Need Experience for Job. Need Job for Experience.

09/13/2012

What do you do when you’re starting out? What do you do when you’re switching industries, or rejoining the workforce?  While every situation is different, many companies are looking  for people with experience.  Here are a few ideas for students, professionals switching industries or those rejoining the workforce:

Students leaving the nest

  • If you are a current student or a recent grad, you may have a few advantages…
    • Internships are usually reserved for students or recent grads. If you are a junior, senior or just graduated, you may have a very good chance at scoring an internship that will essentially be a business school education and your base for an entry level position.  Look for an area and companies that interest you and apply/network like crazy. When you land said internship, be a sponge. Soak up everything you see, hear, habits that successful people have and the way that successful people carry themselves.  Take notes, ask questions and at the end of it, you will have a lot to add to a resume.
    • Clubs and projects are a part of the everyday. You can gain “ideal world” experience that may not be what you actually do in the “real world”; however, the project management skills, planning and presentation experience you gain are invaluable.
    • Networking opportunities are constantly made available. Talk with your peers, professors and guest speakers about their ambitions, where they had success, mistakes they made or tips on how to be successful are all information that you will need.  These people may also help you land a job or internship.
    • College centers can help you market yourself! Never be afraid to go to your college center and have them format your resume, give you interviewing tips or a heads up on volunteer or internship opportunities. It’s their job to help you find opportunities for employment… use them.

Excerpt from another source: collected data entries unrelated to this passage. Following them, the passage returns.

# Learned estimates of DFT results for materials that may not exist

## a-Pb42.9Si4.8O52.4
ML-r2SCAN+rVV10 results
remark: a learned potential made the glass
energy of formation: -1.48 eV per atom

## amorphous Zr62B17Fe21
ML-r2SCAN meta-GGA results
remark: a learned potential made the glass
energy of formation: -0.05 eV per atom

## a-Y26.4Zr5.7Si5.7O62.3
ML-r2SCAN+rVV10 results
remark: a learned potential made the glass
energy of formation: -3.70 eV per atom

## a-Si–Al–O–N (31 at.% Si, 3.4 at.% Al, 62.3 at.% O and 3.3 at.% N)
ML-r2SCAN+rVV10 results
remark: a learned potential made the glass
energy of formation: -2.86 eV per atom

Changing Industries with Work Experience

  • Assess the pros and cons: The New York Times quoted John A. Challenger, CEO of Challenger, Gray & Christmas, who suggests, “For mid-career people, it’s risky to make a wholesale career switch. Unless they are at the beginning of their working lives, many people can’t afford to give up the time and the income required to develop entirely new skills.” If this description fits you, then applying your learned skills to a new industry may be the most economical and fulfilling choice.
  • Research and compare your skills to those of your potential colleagues. Robert Hawthorne, president of search firm Hawthorne Research suggests, “Compare your accomplishments and skills to someone in a similar job who has been working in the industry you’re targeting. That will give you a better read on your chances and help you figure out how to position yourself against incumbents.” This can also help you see the way that industry experts talk about their skills and experiences. You can catalogue your existing skills, and find where you may need more research or experience.
  • Network, network, network! Do research, learn the lingo, see any forecasts for successes or challenges in the industry and then hit the networking circuit. Attend events that are either industry specific or position specific, listen, learn and ask questions. The people you meet here may be able to help you directly, or know someone who has employment needs. If getting a job is about who you know, then go out there and meet people.

Re-Entering the workforce

Stay at home parents, those coming off of extended sick leave, or those coming out of retirement please do not get discouraged. Any volunteering during your time off and past work experience (years ago), can be relevant if you are able to present them in a way that shows you are keeping up with your industry. Our resident interview expert, Karen Melvin, had insight as to how a company may look at an extended leave candidate’s experience:

“First and foremost, if you have been on extended leave you may want to research companies who value a work/life balance. Those are the kinds of companies that are more likely to keep an open mind about extended leave, as opposed to companies that view employees as a number. Before interviewing I would suggest researching the industry to show that you are up on trends, review your resume to refresh your memory about how you acted/ re-acted in certain situations and network to find out any inside industry knowledge.”

As a last resort, or if you are seriously wanting to not only re-enter the workforce, but switch industries and/ or professions altogether, you may want to look into going back to grad school or college. Remember what Christopher Robin said, “You are braver than you believe, stronger than you seem, and smarter than you think.” You can do it!